Does it make more sense to market to someone with a 20% probability of buying, or a 70% probability? That’s not a hard question to answer. But every day businesses choose to focus on the 20%. Hmmm.
Who’s your most valuable audience? Your current customers.
(If you’re a non-profit, it’s your current donors…or volunteers…or students.)
On average, though, businesses lose 20%—even as high as 80% depending on the industry—of their current customers each year due to nothing more than neglect. Not neglect during the buying process, but afterwards—in the lack of follow-up.
“Every day, businesses spend millions of dollars in an effort to find and cultivate new relationships with people who may become future customers…Yet for a large percentage of companies, efforts to retain customers once they’ve already been acquired are often left up to chance or assumed to happen automatically.”
(Source: The Business Journals)
Why You Shouldn’t Neglect Your Current Customers
Here are some quick stats on why you shouldn’t leave your current customers out of your marketing strategy:
- It costs 6-7 times more to get a new customer than to keep an existing one.
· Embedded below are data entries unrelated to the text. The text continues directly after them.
First-principles data

Compound	Symmetry	Method	Formation energy from the elements [eV per atom]
Pd5Ga2Sn	I4/mcm	r2SCAN meta-GGA	-0.6
primitive tetragonal ErRh4B4	-	r2SCAN meta-GGA	-0.6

DFT results

At the LDA level, AlN with 8.33% cation-site B doping in the layered-hexagonal (h-BN-type) phase, layers held planar (Al₄₄B₄N₄₈ SQS supercell, one configuration, coherent with wurtzite (0001) at +2% biaxial strain) (remark: not checked against measurements) shows a lattice constant a of 3.107 Å and a lattice constant c of 4.380 Å.

At the LDA level, the Ruddlesden-Popper phase Sr₄Ti₃O₁₀ ((001) film at -0.5% biaxial strain, space group Cmce, the ideal Ruddlesden-Popper cell's axes a ≤ b) (remark: not checked against measurements) shows a lattice constant a of 3.830 Å, a lattice constant b of 3.830 Å, a lattice constant c of 27.871 Å, a volume per formula unit of 204.40 Å³ and a mean bond angle at the anions that join octahedra of 174.9 degrees.

According to r2SCAN, HfO₂ (polar orthorhombic Pca2₁) doped with Mg on 3.12% of the cation sublattice and charge-balanced by vacancies on 1.56% of O sites ((001) growth plane, -2% biaxial strain, disorder represented by a single quasi-random Hf₃₁MgO₆₃ supercell) (remark: not checked against measurements) has a lattice constant a of 5.134 Å, a lattice constant b of 4.927 Å and a lattice constant c of 5.134 Å.

According to PBEsol, Ge-doped Pca21 ZrO₂, 6.25% of cation sites, with (010)-layered dopants occupying adjacent cation planes in sequence (Zr₃₀Ge₂O₆₄ periodic cell, no epitaxial constraint, relaxed lattice) (remark: not checked against measurements) has a lattice constant a of 5.270 Å, a lattice constant b of 5.041 Å and a lattice constant c of 5.063 Å.

According to LDA, sphalerite-structure AlN:Gd (25 at.% of cations) (cell and ions relaxed to zero stress, single Al₃₆Gd₁₂N₄₈ SQS cell) (remark: not checked against measurements) has a lattice constant a of 4.561 Å.

According to PBEsol, the Zr-Cd compound Zr₂Cd in I4/mmm has a lattice constant a of 3.036 Å and a lattice constant c of 13.882 Å.

At the r2SCAN level, the Ti-Al compound TiAl in P4/mmm (L10 structure) shows a lattice constant a of 3.975 Å and a lattice constant c of 4.062 Å.

At the PBEsol level, the Ruddlesden-Popper phase Sr₂TiO₄ ((001) film at +2% biaxial strain, space group Fmm2, the ideal Ruddlesden-Popper cell's axes a ≤ b) (remark: not checked against measurements) shows a lattice constant a of 3.949 Å, a lattice constant b of 3.949 Å, a lattice constant c of 12.335 Å, a volume per formula unit of 96.20 Å³ and a mean bond angle at the anions that join octahedra of 178.4 degrees.

At the PBEsol level, TiO₂:Al,Ta (rutile, 1 Al_Ti + 1 Ta_Ti in 16 f.u.) (lowest arrangement found, stress-free, space group Fmmm, the ideal rutile cell's axes a ≤ b) (remark: not checked against measurements) shows a lattice constant a of 4.591 Å, a lattice constant b of 4.591 Å, a lattice constant c of 2.941 Å, a volume per formula unit of 31.00 Å³ and a largest deviation of a cell angle from 90° of 0.1 degrees.

According to r2SCAN, wurtzite-structure AlN containing 8.33 at.% magnesium and 8.33 at.% titanium relative to total cations ((0001) growth plane, +1% biaxial strain, disorder represented by a single quasi-random Al₄₀Mg₄Ti₄N₄₈ supercell) (remark: not checked against measurements) has a lattice constant a of 3.182 Å and a lattice constant c of 4.950 Å.

At the HSE06 level, w-AlN with 8.33% Y on the cation sublattice, ordered as complete columns parallel to c (Al₄₄Y₄N₄₈ periodic cell, no epitaxial constraint, relaxed lattice) (remark: not checked against measurements) shows a lattice constant a of 3.163 Å and a lattice constant c of 5.021 Å.

At the r2SCAN level, ZrO₂ (polar orthorhombic Pca2₁) doped with Y on 18.8% of the cation sublattice and charge-balanced by vacancies on 4.69% of O sites (cell and ions relaxed to zero stress, single Zr₂₆Y₆O₆₁ SQS cell) (remark: the polar phase is strongly distorted; a more distorted form of the stress-free polar phase is lower) shows a lattice constant a of 5.258 Å, a lattice constant b of 5.139 Å and a lattice constant c of 5.175 Å.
DFT results

| Compound | Space group | Case | Theory | Remark | Result | measured |
|---|---|---|---|---|---|---|
| FeGa$_{2}$Sn | P4/mmm | - | DFT (r2SCAN) | - | maximum local moment m$_{max}$ 2.52 Bohr magnetons; J$_{s}$ 0.00 T; magnitude of the spin polarisation of the Fermi-level density of states 0.00 %; lowest energy among non-FM spin configurations, referenced to FM -41 meV per magnetic atom | - |
| Al$_{2}$GeO$_{5}$ | Pmmn | - | hybrid DFT (HSE06) | - | modulus of elasticity (HSE06) 269 GPa; shear modulus calculated with the HSE06 hybrid functional 110 GPa; bulk modulus K at the HSE06 level 162 GPa; E/ρ 61.0 GPa cm³/g | - |
| Pb$_{2}$ZrO$_{5}$ | P2$_{1}$/c | - | r²SCAN+rVV10 | - | ρ 8.52 g/cm3; energy above the convex hull of competing phases 58 meV atom⁻¹; cohesive energy of the solid 5.39 eV/atom | - |
| holmium oxide bromide | R$\bar{3}$m | - | r²SCAN+rVV10 | - | ΔH$_{f}$ -3.30 eV/atom | - |
| CaMo4Au2 | Amm2 | - | DFT (r2SCAN) | - | volume per atom 18.4 Å³/atom | - |
| Bi₅Sn₃Tb | P3m1, No. 156 | spin polarization neglected | r²SCAN+rVV10 | - | volume per atom 34.7 Å³/atom | - |
| AlPO4 | P1 | - | DFT (r2SCAN) | - | ΔH$_{f}$ -2.49 eV/atom | AlPO4 (hexagonal, P3121): formation enthalpy = -1734 kJ/mol (298.15 K) |
| Mg$_{2}$NbN$_{3}$ | Cc | - | DFT (r2SCAN) | - | r2SCAN full-QHA average linear CTE at room temperature 9.0 ×10⁻⁶ K⁻¹; fraction of the positive contribution to thermal expansion canceled by modes with negative Grüneisen parameters at room temperature (r2SCAN) 1 % | - |
| Ag5TiS4 | P-1 | - | r²SCAN+rVV10 | the magnetic order is undecided | maximum local moment m$_{max}$ 0.42 Bohr magnetons; J$_{s}$ 0.03 T; magnitude of the spin polarisation of the Fermi-level density of states 96 %; lowest energy among non-FM spin configurations, referenced to FM 0.0 meV per magnetic atom | - |
| (01$\bar{1}$2)-oriented CoTcO$_{3}$ surface | R3c | - | DFT (r2SCAN) | may be polar | surface energy γ 1.48 J/m² | - |
| MnScN2 | P-3m1 | - | DFT (r2SCAN) | - | maximum local moment m$_{max}$ 1.98 Bohr magnetons; J$_{s}$ 0.00 T; lowest energy among non-FM spin configurations, referenced to FM -13 meV per magnetic atom | - |
| CuAg$_{2}$P | Cmmm | - | r²SCAN+rVV10 | - | ρ 7.58 g/cm3; energy above the convex hull of competing phases 76 meV atom⁻¹; cohesive energy of the solid 3.50 eV/atom; D(E$_{F}$) 0.36 per eV per atom | - |
| AgTaS3 | Cmcm | - | DFT (r2SCAN) | - | ΔH$_{f}$ -0.80 eV/atom | - |
| Ba2NiSbO6 | R-3m | - | DFT (r2SCAN) | - | ΔH$_{f}$ -2.18 eV/atom | - |
| Sr$_{2}$Sn | Pnma | - | DFT (r2SCAN) | - | B$_{0}$ 27 GPa | - |
| NaSrGd$_{2}$Y$_{3}$O$_{5}$Cl$_{6}$ | Cm | - | hybrid DFT (HSE06) | - | volume per atom 22.2 Å³/atom | - |
| Lu3InC | Pm-3m | - | DFT-PBEsol | - | ρ 10.33 g/cm3; energy above the convex hull of competing phases -184 meV atom⁻¹; D(E$_{F}$) 0.08 per eV per atom | - |
| V2O5 | P4/nmm | - | r²SCAN+rVV10 | - | modulus of rigidity 34 GPa; E-modulus 87 GPa | - |
| Cu₂Fe₂TeSe₃ | #5 | - | DFT (r2SCAN) | - | ρ 5.61 g/cm3; energy above the convex hull of competing phases 48 meV atom⁻¹; cohesive energy of the solid 3.65 eV/atom | - |
| NiCoSe$_{4}$ | Pca2$_{1}$ | - | DFT (r2SCAN) | - | ΔH$_{f}$ -0.32 eV/atom | - |
| Zn$_{2}$Al$_{2}$PN$_{5}$ | Pna2$_{1}$ | - | r²SCAN+rVV10 | - | net spin moment 0.00 μB per atom | - |
| AgZn$_{2}$InSe$_{3}$S | P1 | light: sun, lifetime: 1, gap: HSE06, bands: semilocal | a photovoltaic cell's simulation (drift-diffusion, with HSE06's gap and AMSET on r²SCAN's bands) | - | η$_{cell}$ under solar irradiation 18.3 %; open-circuit voltage under solar illumination 0.87 V; I$_{sc}$ per watt of incident sunlight 265 mA/W; fill factor (FF) under sunlight 79 % | - |
| NiW$_{2}$O$_{7}$ | Pnma | - | r²SCAN+U+rVV10 | - | volume per atom 11.3 Å³/atom | - |
| Nb$_{4}$BeSi | P4/mcc | - | DFT (r2SCAN) | - | ρ 7.26 g/cm3; energy above the convex hull of competing phases 63 meV atom⁻¹; cohesive energy of the solid 6.11 eV/atom; D(E$_{F}$) 0.64 per eV per atom | - |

Simulation summary

r2SCAN + spin-orbit coupling + Boltzmann transport with a constant mean free path gives cubic Ta (space group Im-3m, No. 229) (r2SCAN structure) (remark: the same calculation in r2SCAN missed its lab check) an apparent carrier concentration from the magnitude of the mean Hall coefficient at 295 K of 6.63 ×10²² cm⁻³ and a Hall mobility μ<sub>H</sub> at 295 K per nanometer of mean free path of 2.16 cm2/V·s.

DFT (r2SCAN) gives an In atom (bonded to 5 O and 1 H; to 6 O without the defect; 1.80 Å from the defect) at an O vacancy holding two H (charge 0; as two H on metals; the missing O was bonded to 3 In and 1 Zn; nearest metals In at 2.1 Å, Zn at 2.1 Å, In at 2.2 Å, In at 2.6 Å and Zn at 2.9 Å) in a-InZnO (In:Zn = 1:3) (remark: not checked against measurements; a learned potential made the glass; with the core hole its sign may differ) an initial-state In 1s core-level binding energy shift relative to the In average in the defect-free film of -0.02 eV and an initial-state In 1s core-level binding energy shift relative to the same atom in the defect-free structure of 0.10 eV.

r2SCAN+rVV10//rev-vdW-DF2 predicts that the reaction NiCp2* → Ni(cyclo[CCHCHCHCH])(Cp)* + H* on Ni/Si-terminated NiSi(111) precovered with 2.6 H per nm² (1.54 nm² cell) (remark: the same calculation in rev-vdW-DF2 missed its lab check on clean surfaces' barriers; any barrier to entering the layer is left out) has a transition-state level on the energy profile, with the gas-phase reactant as zero of -0.48 eV.

DFT (r2SCAN) gives an In atom (neighbours O at 2.12, 2.18, 2.21 and 2.31 Å; H at 1.74 Å; nearest metal Ga at 3.02 Å; 1.74 Å from the defect) at an O vacancy holding one H (charge -1; as H on metal; the missing O was bonded to 2 In and 1 Ga; nearest metals Ga at 1.5 Å, In at 1.7 Å, In at 2.3 Å, Ga at 3.8 Å and In at 3.9 Å) in amorphous In-Ga-Zn-O (In:Ga:Zn = 2:1:1) (remark: not checked against measurements; a learned potential made the glass; metals trap two of the electrons, and in HSE06 such forms are almost never as stable as charge +1; without the cell's charged background, about 0.2 eV higher per unit of positive charge; with the core hole its sign may differ) an initial-state In 1s core-level binding energy shift relative to the In average in the defect-free film of 0.26 eV and an initial-state In 1s core-level binding energy shift relative to the same atom in the defect-free structure of 0.16 eV.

First-principles data

Co3Ti3Ge2Si (P-62m) / PET-OMat-S (machine-learned potential) / frequency of the lowest Γ-point optical mode (negative values denote imaginary frequencies) 40.56 cm-1
KAsHf2O6 (Amm2), at 9 GPa / r2SCAN / mean atomic volume 13.0 Å³ per atom
Sn2PSe2 (R-3m) / r2SCAN+D3(BJ) / mean atomic volume 24.3 Å³ per atom
Hf2Re3Fe (R-3m) / MACE-MPA-0 (machine-learned potential) / ΔHf -0.35 eV/atom
TmCsTe2 (R-3m) / MACE-MPA-0 (machine-learned potential) (remark: without LO-TO splitting) / highest Γ-point phonon frequency 138 cm-1
Fe8RuNi (P3m1) / PET-OMat-S (machine-learned potential) / Hill shear modulus 121.9 GPa / aggregate Young's modulus Y (VRH) 285.9 GPa / second-order elastic constant C11 342.9 GPa / second-order elastic constant C12 94.19 GPa / second-order elastic constant C13 32.83 GPa / second-order elastic constant C33 314.1 GPa
AlCuRu2 (P4/mmm) / r2SCAN / bulk modulus 232 GPa
indium antimonate (Cmmm) / HSE06 / calculated energy band gap 2.42 eV
ordered CsCd0.5Zn0.5F3 (Fm-3m) / PET-MAD-S 1.6 (machine-learned potential) (remark: without LO-TO splitting) / highest Γ-point phonon frequency 455 cm-1
Rb2SBr4 (I4/mmm) / r2SCAN / ΔHf -1.23 eV/atom
HgGeBi2 (I-42d), -1.6% uniaxial strain along [110] / PBEsol / calculated energy band gap 0.00 eV
W3TaSe8 (P-6m2) / rev-vdW-DF2 / mean atomic volume 21.0 Å³ per atom
SnIn3Mg4 (P4/mmm) / TPSS / mean atomic volume 23.2 Å³ per atom
B5NPAs3 (Imm2) / r2SCAN / calculated energy band gap 0.60 eV
CaPAsO6 (P312), same cell size and shape as CaSbAsO6 / HSE06 (remark: doubtful) / directional harmonic mean hole mass ⟨1/mh*⟩⁻¹ 4.722 m_e
C32H22O2 (P21/c), at 2 GPa / r2SCAN+rVV10 / directional harmonic mean hole mass ⟨1/mh*⟩⁻¹ 0.669 m_e
PbCo2V (Fm-3m) / HSE06 (remark: doubtful: the cell isn't fully relaxed) / magnetic moment per atom 0.94 Bohr magnetons per atom
SrLaAgSe3 (C2/m), +1.5% biaxial strain in the (010) plane, other dimensions held / r2SCAN / strain energy 3.883 meV atom⁻¹ / mean in-plane stress (negative in compression) 1.502 GPa
Cu2Nb (Immm) / LDA (remark: without LO-TO splitting) / highest Γ-point phonon frequency 249 cm-1
Ga2S2Te (R-3m) / LDA / ΔHf -0.56 eV/atom
Al2IBr (C2/m), on the lattice of Ga2IBr / evGW@r2SCAN / calculated Eg (direct) 1.997 eV
NiAs-type niobium(II) sulfide, +3% uniaxial deformation along [1-100] / PET-MAD-S 1.6 (machine-learned potential) / mean atomic volume 15.8 Å³ per atom; vs expt.: unstrained NbS (P63/mmc): volume 15.42 Å³/atom (diffraction)
NiCoRu6Mo4 (Cm) / r2SCAN / mean atomic volume 13.7 Å³ per atom
L12 Pd3Ti (Pm-3m), under biaxial strain of -1.2% in the (111) plane / MEAM (force field) / frequency of the lowest Γ-point optical mode (negative values denote imaginary frequencies) 135.2 cm-1
α-krypton(II) fluoride, at 2 GPa / DD-r2SCANH / calculated Eg (direct) 7.959 eV
La2SbSe (Fd-3m), under biaxial strain of -1.2% in the (001) plane / PBEsol / mean atomic volume 29.7 Å³ per atom
ScCrO4 (I41/amd), spins alternating (001) planes / OFR2 / magnetic moment per atom 0.00 Bohr magnetons per atom
BaLi2HfSe4 (I-42m) / HSE06 / calculated energy band gap 3.26 eV
VZrPbSrO6 (F-43m), same cell size and shape as SrCaZrVO6 / r2SCAN / magnetic moment per atom 0.10 Bohr magnetons per atom
CrInTe4 (P2/m), -1.5% uniaxial strain along [010] / HSE06 / maximum local spin moment 3.358 μ_B / tension-positive uniaxial stress -1.173 GPa
AuZr4C2As (P-6m2) / PBEsol / mean density of states in a window of roughly ±0.2 eV centred on EF 0.538 states/eV per atom
CH4N2Se (P4/nmm), at 0.5 GPa / HSE06+D3 / calculated energy band gap 4.78 eV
Computed values

RPBE//rev-vdW-DF2 run on SiHOH* dissociation into OH* and SiH* on Ru(0001) (remark: not checked against measurements; a bond is so stretched that an adsorbate may be little more than its pieces) finished: reaction energy relative to isolated adsorbed species, without coadsorbate interactions = 1.09 eV
PBE0-D3(BJ)//ωB97X-D3(BJ) run on the gas-phase dissociative ionization e⁻ + CrO2Cl → CrOCl⁺ + O + 2 e⁻ (remark: not checked against measurements; the double hybrid and the other functionals disagree; a ground state's spin is unsure) finished: 0 K thermochemical threshold energy = 13.48 eV
HSE06 run on α-quartz silica, P substituting for O, μ_tot(q = +4) = 1 μB, μ_tot(q = +3) = 0 μB, q = +4 in a metastable atomic configuration (remark: it has rearranged away from the named sites; one charge is never the lowest (negative U); an unsure charge correction; such energies were too low in their lab check) finished: vertical transition energy for radiative electron capture, initial charge state +4 = 4.39 eV, vertical valence-band-to-defect transition energy, initial charge +4 = 3.43 eV
LAK on r2SCAN geometries run on a-InGaZnO4 (cooling rate 3 K/ps), O atom (bonded to 2 In and 2 Ga; 3.10 Å from the defect) at an O vacancy (charge +2; the missing O was bonded to 3 In; nearest metals In at 2.3 Å, In at 2.6 Å, In at 2.7 Å, Ga at 2.8 Å and Ga at 3.1 Å) (remark: such values missed their lab check; a learned potential made the glass) finished: ¹⁷O quadrupole coupling constant (C_Q) = -1.97 MHz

- You have a 5-20% chance of selling to someone new to your business…
- And a 60-70% chance of selling to a current customer.
- “On average, loyal customers are worth up to 10 times as much as their first purchase.” (Source: HelpScout.com)
- Have you heard the term customer nurturing? That’s what we’re talking about.
How to Nurture Your Current Customers
Nurturing current customers isn’t hard. In fact, assuming their experience with you so far has been positive, all the hard work has been done. They already know you, like you and trust you.
Nurturing the relationship is simply a matter of keeping in touch. That could mean a variety of things depending on your specific audience.
Content marketing can and should play a significant role:
“If you aim to retain, you will make more of an effort nurturing your customer relationships…Regardless of your business type or target audience, content marketing is a top performing retention tool, and can simultaneously cement your customer relationships due to its personalized nature.”
(Source: Digital Marketing Institute)
Why Content Marketing is So Effective for Customer Retention
- Content marketing is designed for engagement. Your blog, email newsletter and social media content are a continual conversation with your in-house email list and social followers.
- Content marketing is personal. You can personalize your email content to each subscriber, answer their specific questions, divide and target your list. You can meet your followers through social media channels.
- Content marketing uses your in-house mailing list. You don’t have a more valuable tool for customer retention than your in-house list because…
- Content marketing capitalizes on the know, like and trust factor. Continue to produce content that enforces your thought leadership and solves your audience’s problems, and you’ll develop loyal fans. Combine that with awesome customer service and you’ll develop raving fans.
- Content marketing can be automated. A good portion of your content can be in the form of autoresponders and scheduled posts. It doesn’t have to take over your life.
- Content marketing can be outsourced easily. Yes, that’s a shameless plug! But it’s true. If you see the value in content marketing but don’t have the staff, expertise or time to do it well, consider outsourcing to a specialist.
Take a look at your current marketing strategy—especially your content marketing strategy. Is a significant portion of it dedicated to your current customers?
If not, it’s time to step back and a look at how you can do it better.